Random Thursday musings
Yesterday would have been Wardell Gray’s 92nd birthday. Why does that matter, and who the hell was he, you might ask? When I first started playing tenor saxophone back in the early 1970’s, I was oddly lucky to be turned on to Lester Young before almost any other saxophone players. Especially odd considering Young had been dead since I was a baby, and should have taken a back seat to dozens of more contemporary players as influences, but it was serendipitous for me, regardless.
As one of Young’s more prominent post-war disciples, it was less odd that Gray quickly became one of my subsequent favorites. Gray is one of those technicians who immediately dazzle young players with his speed, and I was no exception at that age. His melodic conception and very personal approach to bebop were elements that revealed themselves to me more slowly, and his playing still offers surprises almost 40 years after first hearing him, and almost sixty years after his death at the age of 34.
Hopefully, we’ll talk more about Wardell and his music as we move forward, but there are a few things that make Gray an interesting figure to those outside of the jazz world. First, he was one of those angry young black intellectuals who began to filter into American life after World War II. Not only was Gray a great musician, he was active in leftist politics, he read existentialist authors, and he generally carried himself in ways that infuriated the white establishment. Second, he is mentioned prominently in that seminal beat novel—one that was still must reading for young hippies like me in the early ’70’s—Jack Kerouac’s On The Road.

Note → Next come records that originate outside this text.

* Co-Pd-Ni compound CoPdNi<sub>2</sub> (space group I-4m2): rMS-RPBEl density of states within about 0.2 eV of the Fermi level 0.969 states/eV per atom, mean Fermi velocity 2.772 10⁵ m/s, spin polarisation near the Fermi level -69.76 %, largest spin moment on one atom 1.914 μB
* Pt-Ag compound PtAg<sub>2</sub> (space group P-3m1), (10-11) face, 4.6 Å thick layer: r2SCAN density of states within about 0.2 eV of the Fermi level 0.447 states/eV per atom
* U-Ni-Al compound U<sub>2</sub>Ni<sub>3</sub>Al (space group P6<sub>3</sub>/mmc), (10-10) face, 8.9 Å thick layer: PBEsol density of states within about 0.2 eV of the Fermi level 1.872 states/eV per atom, spin polarisation near the Fermi level 24.77 %, largest spin moment on one atom 0.769 μB
* ordered CoSn<sub>0.5</sub>Ge<sub>0.5</sub> (space group P2<sub>1</sub>/c), (001) face, 5.4 Å thick layer: HISS density of states within about 0.2 eV of the Fermi level 0.184 states/eV per atom, spin polarisation near the Fermi level 60.64 %, largest spin moment on one atom 1.985 μB
* Sc-Ni-Zn compound Sc<sub>6</sub>NiZn<sub>5</sub> (space group Cmmm), (010) face, 20.8 Å thick layer: SOGGA density of states within about 0.2 eV of the Fermi level 0.826 states/eV per atom
* calcium nickel silver germanide CaNiAgGe (space group P4/nmm), (100) face, 7.9 Å thick layer: PBEsol density of states within about 0.2 eV of the Fermi level 0.414 states/eV per atom
* Ca-In compound Ca<sub>9</sub>In<sub>4</sub> (space group I4/m), (101) face, 14.7 Å thick layer: MS-B86bl density of states within about 0.2 eV of the Fermi level 0.718 states/eV per atom
* B<sub>2</sub>C<sub>2</sub>HfSr (space group P-3m1), (11-20) face, 8.9 Å thick layer: r2SCAN density of states within about 0.2 eV of the Fermi level 0.298 states/eV per atom
* strontium silver selenide SrAg<sub>5</sub>Se<sub>4</sub> (space group Immm): MVS density of states within about 0.2 eV of the Fermi level 0.485 states/eV per atom
* Pt-Cu-Sn compound Pt<sub>4</sub>CuSn (space group C2/m), (100) face, 4.4 Å thick layer: r2SCAN (remark: doubtful) density of states within about 0.2 eV of the Fermi level 1.041 states/eV per atom
* Ti-Ta-Ru compound Ti<sub>3</sub>TaRu<sub>4</sub> (space group P4/mmm), (110) face, 4.3 Å thick layer: PBEsol (remark: doubtful) density of states within about 0.2 eV of the Fermi level 0.692 states/eV per atom
* Ba-Pd-Cu compound Ba<sub>3</sub>Pd<sub>3</sub>Cu, thin film exposing the (001) face, ca. 15 Å thick, in the ordered crystal's own setting, outermost Pd sites occupied by Au: vdW-DF-cx density of states within about 0.2 eV of the Fermi level 0.575 states/eV per atom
With DFT (PBEsol), we obtain for BaHfAs₂O₈ (C2/m, No. 12) (remark: doubtful) a hole mass (harmonic mean over directions) of 3.399 m_e.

CuAg4(101) [I4/m], 10.0 Å slab by HSE06 (remark: doubtful: it includes the strain energy of another functional's geometry) → surface energy 1.00 J/m²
{"compound": "HfVSe3Te", "space_group": "Cm", "system": "sheet, 2 layers", "method": "rVV10", "net magnetic moment [μB/atom]": 0.21}
{"compound": "Ta2NbWS8", "space_group": "P-6m2, No. 187", "system": "indium dopant on a tungsten site (In_W), 1 in 4", "method": "r2SCAN+rVV10", "remark": "doubtful: the cells may differ in a second way, such as a distortion that only some of them made, so their differences needn't come from the stated change", "density of states within about 0.4 eV of the Fermi level [states/eV per atom]": 0.546}
{"compound": "Sr2O5I", "space_group": "C2, No. 5", "method": "SevenNet-0 (machine-learned potential)", "formation energy [eV/atom]": -1.80}
{"compound": "SrBiAs", "space_group": "C2/c, No. 15", "system": "europium dopant on a strontium site (Eu_Sr), 1 in 10", "method": "r²SCAN", "density of states within about 0.4 eV of the Fermi level [states/eV per atom]": 0.447, "spin polarisation near the Fermi level [%]": 28.02, "net spin moment of the cell [μB]": 6.784, "largest spin moment on one atom [μB]": 6.834}
{"compound": "B2 LaAg", "system": "(110)-oriented surface, 10.6 Å film", "method": "r2SCAN+SOC", "density of states within about 0.2 eV of the Fermi level [states/eV per atom]": 0.977}
{"compound": "FeCoPt4Ni3", "space_group": "Cm, No. 8", "method": "BEEF-vdW", "remark": "doubtful: it includes the strain energy of another functional's geometry", "energy of mixing from Fe2Pt4Ni3 and Co2Pt4Ni3 in the C2/m structure [meV/atom]": 0.021}
{"compound": "ordered CaS0.8Se0.2", "space_group": "C2/m, No. 12", "method": "r²SCAN", "formation energy [eV/atom]": -2.43}
{"compound": "Li2PdBr6", "space_group": "P-31m, No. 162", "system": "ultrathin sheet, 2 layers", "method": "HSEsol", "theoretical band gap [eV]": 2.23}
{"compound": "BaSi7P10", "space_group": "P1", "system": "Ge substituting for P (site 3 of 10), 1 in 20", "method": "r²SCAN", "theoretical widest gap near the Fermi level [eV]": 0.400, "theoretical gap between filled and empty levels [eV]": 0.400}
{"compound": "CsHg2GaTe4", "space_group": "I222", "system": "(001) surface, 18.9 Å film", "method": "HSE06", "surface energy [J/m2]": 0.08}
{"compound": "L12 Pd3Ag", "method": "PBEsol", "remark": "doubtful", "mean Fermi velocity [10⁵ m/s]": 3.127}
{"compound": "Rh7Ni2", "space_group": "P-31m, No. 162", "system": "(10-10)-oriented surface, 7.9 Å film", "method": "r²SCAN", "density of states within about 0.2 eV of the Fermi level [states/eV per atom]": 1.377, "spin polarisation near the Fermi level [%]": -1.28, "largest spin moment on one atom [μB]": 1.054}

First-principles data

When triclinic ordered Mg0.75Zn0.25GeAs2 (P1) is calculated with rev-vdW-DF2 (remark: doubtful: it includes the strain energy of another functional's geometry), the formation enthalpy is -0.21 eV/atom.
Calculated properties

tetragonal LaFe2Ge2 (I4/mmm)
functional: r2SCAN meta-GGA
largest atom-resolved magnetic moment: 2.86 μ_B
magnetisation μ_0M: 0.69 T
abs((N_↑ − N_↓)/(N_↑ + N_↓)) at E_F: 41 %
E(lowest non-FM order) − E(FM): 12 meV per magnetic atom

First-principles data

When a Ga atom (neighbours O at 1.83, 1.86, 1.86 and 1.88 Å; nearest metal Zn at 3.08 Å; 4.58 Å from the defect) at an O vacancy (charge +1; the missing O was bonded to 1 In and 3 Zn; nearest metals Zn at 1.9 Å, Zn at 2.1 Å, In at 2.1 Å, Zn at 2.5 Å and Ga at 3.3 Å) in amorphous InGaZnO4 is calculated with HSE06 on r2SCAN geometries (remark: a learned potential made the glass; it may ionize in a larger cell; this form is never the stable one in HSE06), the l = 0 component of the spin population in the atom's PAW augmentation sphere is 0.007 electrons, the p contribution to the atom's net spin in its projector augmented-wave (PAW) sphere is 0.005 electrons and the d-projected spin population within the atomic PAW sphere is 0.001 electrons.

First-principles data

[r²SCAN] orthorhombic MgBaO₂ (space group Cmcm), 600 K: cubic forces at classical thermal displacements percent of harmonic = 25, four phonon percent of heat carrying phonons scattering = 25, tunnelling percent of conductivity = 13
[r²SCAN+rVV10] PbS (space group P63mc): highest phonon frequency = 250 cm-1, mean phonon frequency = 114 cm-1, Debye temperature of the mean phonon frequency = 218 K, widest phonon gap = 0 cm-1, zero point energy = 21.2 meV/atom, isochoric specific heat at 298 K = 0.202 J/(g K) [experimental value: PbS (cubic NaCl, Fm-3m): Debye temperature = 225 K (calorimetric, three-dimensional Debye fit, 50 K to room temperature)]
[r²SCAN] La6CrGe2S14 (space group P1): rms displacement along one axis at 0 K (La) = 0.037 Å, rms displacement along one axis at 0 K (Cr) = 0.051 Å, rms displacement along one axis at 0 K (Ge) = 0.040 Å, rms displacement along one axis at 0 K (S) = 0.053 Å
[r²SCAN] orthorhombic WY₃B₇ (space group Cmcm): highest mode slope = 5.1 cm-1/GPa, highest mode Gruneisen parameter = 1.17, least Gruneisen parameter of modes from 50 cm-1 = 0.62, bulk modulus = 177 GPa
DFT results

Task: estimate the DFT (r2SCAN) result for Ca3ScNBi2 in Immm, no. 71.
Answer: DOS near EF (about ±0.4 eV) 0.052 states/eV per atom

Q: What does vdW-DF2 give for a Mo_Ta center (site 2 of 7) in ordered Ta0.9375Nb0.0625 in Cmmm, no. 65 (substituted fraction x = 1/45)?
A: The DOS near EF (about ±0.4 eV) is 1.339 states/eV per atom.

Q: What does DFT (PBEsol) give for a V_Cu^× center in MgCu2SbS4 in I-42m, no. 121 (32-atom supercell)?
A: The DOS near EF (about ±0.4 eV) is 0.315 states/eV per atom.

Task: estimate the DFT (r2SCAN) result for VSiC2 in P3m1, no. 156.
Answer: DOS near EF (about ±0.4 eV) 0.355 states/eV per atom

DFT (r2SCAN) predicts that an In atom (with a share of the trapped electrons; neighbours O at 2.10, 2.11, 2.23 and 2.36 Å; nearest metal In at 2.70 Å; 1.76 Å from the defect) at an O vacancy (charge 0; the missing O was bonded to 2 In and 1 Zn; nearest metals In at 1.8 Å, In at 1.8 Å, Zn at 2.9 Å, Zn at 3.4 Å and Ga at 3.6 Å) in amorphous InGaZnO4 (remark: a learned potential made the glass) has a gain ΔN_s in sphere-integrated s-state occupation, referenced to the same atom in the defect-free system of 0.12.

* ZrNb<sub>2</sub>C<sub>2</sub> (C2/c, #15): r²SCAN mass density 7.20 g/cm³, E<sub>compound</sub> − E<sub>competing</sub> phases 71 meV/atom, E<sub>coh</sub> per atom 7.44 eV per atom, DOS at E<sub>F</sub> 0.46 per eV per atom
* Bi<sub>2</sub>FeO<sub>6</sub> (P321, #150): r2SCAN+U mass density 8.14 g/cm³, E<sub>compound</sub> − E<sub>competing</sub> phases 42 meV/atom, DOS at E<sub>F</sub> 0.19 per eV per atom
* Sb<sub>16</sub>Te<sub>3</sub> (R-3m, #166): r2SCAN+rVV10 mass density 6.50 g/cm³, E<sub>compound</sub> − E<sub>competing</sub> phases 2 meV/atom, E<sub>coh</sub> per atom 2.76 eV per atom, DOS at E<sub>F</sub> 0.05 per eV per atom
* Na<sub>4</sub>RuO<sub>4</sub> (P-1, #2): r²SCAN mass density 3.38 g/cm³, E<sub>compound</sub> − E<sub>competing</sub> phases 88 meV/atom, E<sub>coh</sub> per atom 3.85 eV per atom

The third matter is that of his death, which I—and many others—presumed was from an overdose suffered as the result of a longstanding heroin addiction. In fact, his death may have been a much darker, and more complex, affair.
Here are a couple of articles to check out in this regard. For a good general introduction to Gray’s place in both the beat generation and the post-war civil rights movement, and his place in Kerouac’s world, here’s an old piece from the Village Voice called “Song of the Thin Man” by Stuart Michner. Then, check out this piece about Gray’s mysterious death in Las Vegas back in 1955. It was originally posted at the Jazzitude site, but that site is, unfortunately, no more. It’s quoted in its entirety at the link you can find by clicking here.
Speaking of birthdays and other milestones, it should be noted, even six weeks into the new year, that 2013 marks the 100th anniversary of the debut of Igor Stravinsky’s ballet, “The Rite of Spring”. Famously, its debut sparked a quite literal riot inside the Theatre des Champs-Elysees in Paris. Fisticuffs, assaults and all manner of mayhem accompanied what was seen that night as either the first act of a brilliant new wave, or the death of an ordered universe. Sadly, we lament that not much in the world of music seems capable of causing that sort of reaction anymore. Oh, we get angry here about the state of contemporary music, but the public at large seems content enough with the status quo.
Given what we see as complacency in American culture, don’t get us started on “the death of classical music”. Just don’t. We already have enough trouble with critics and authors who disagree with us, so we don’t want to end up like Wardell Gray. More musings soon.